Struggling retailer Sears Hometown and Outlet Stores (SHOS) seems at first glance to scream: "Cheap!" But a closer look shows that it might just be screaming: "Value Trap!"
Sears (SHLD) spun off Sears Hometown in 2012, and I've been following the stock for a couple of years now as a possible value play. SHOS has fallen some 18% just since I last wrote about it in November. It's also off about 1.5% today at around $6.50 a share, and has lost nearly 90% of its value since peaking intraday at $57.44 in June 2013.
Still, I've never been able to pull the trigger and buy the name. And now, I've come to the conclusion that SHOS might be even too ugly for me -- and that's saying a lot.
It's true that Sears Hometown still has a fairly large presence, with 1,160 stores spread across all 50 U.S. states. The stock even looks good on paper at first glance, trading at just 0.37x tangible book value per share and 0.59x net current asset value.
But I believe SHOS represents a much-dreaded situation that we value sometimes investors face -- a stock that we convince ourselves is cheap when it really isn't. After all, part of what I'm looking for when I evaluate a net/net stock is its "asset quality," or what makes up a company's current assets.
Cash and short-term investments are the most-prized assets, as what you see is what you get with them. Inventory and accounts receivable are less compelling, as a company must sell the former and collect the latter to convert both into cash (and there are no guarantees that a firm can do either).

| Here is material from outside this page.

a free-standing (211) film of 4 cation layers cut from antipolar orthorhombic (Pbca) Hf0.5Zr0.5O2 (indexed on a 10.0 × 5.2 × 5.1 Å cell, Hf and Zr in alternate planes, bare) was studied in r2SCAN+rVV10 (remark: not checked against measurements; the k-mesh can miss a band edge), where its electron affinity (EA) from the bulk conduction band minimum, higher-vacuum-level face equals 3.03 eV and its electron affinity from the bulk CBM at the surface with the lower vacuum level equals 3.00 eV. Within HSE06 on r2SCAN+rVV10 geometries, a free-standing (112) film of 8 cation layers cut from tetragonal (P42/nmc) ZrO2 (indexed on a 3.6 × 3.6 × 5.2 Å cell, at -1.5% biaxial strain, bare) (remark: not checked against measurements; the k-mesh can miss a band edge) is found to have an electron affinity from the bulk CBM, averaged over both surfaces of 2.08 eV. Within r2SCAN+rVV10, a freestanding HfO$_2$ membrane with (001) faces and 6 cation layers, derived from the monoclinic P21/c polymorph (2 O_ads (peroxide)/26 Å² on each face) (remark: not checked against measurements; the k-mesh can miss a band edge) is found to have an electron affinity from the bulk CBM, averaged over both surfaces of 4.34 eV.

In Sears Hometown's case, the bulk of its assets take the form of inventory rather than cash. SHOS ended the fiscal year with $18 million in cash, but $435 million in inventory.
Of course, that's par for the course with retailers -- and wouldn't be much of an issue except for the fact that Sears Hometown hasn't turned a profit in two years. Its appliances aren't exactly flying off the shelves, so I can't get excited about the company's asset quality.
Now, retailers come and retailers go, and the list of those that have gone belly up over the years is truly staggering. But some have become net/nets that saw their share prices appreciate considerably for one "last stand" before the chains ultimately went under.
A good example of this was Circuit City, and that's what I've been hoping to see from Sears Hometown -- a couple of decent quarters or something else to put the wind back in its sails. But I just don't see it happening.
Now, Sears Hometown is attempting to become more relevant with consumers by updating some of its stores to reflect the chain's new "America's Appliance Experts" moniker. SHOS also has little debt -- just $68 million as of the fiscal year's end. So, even if the company can't improve operating results and get back to profitability, its demise might be long and drawn out.
But while I hope SHOS ultimately turns things around, I'm not willing to bet any of my hard-earned capital on it. The stock has simply become too much of a "dumpster dive" at this point ... even for me.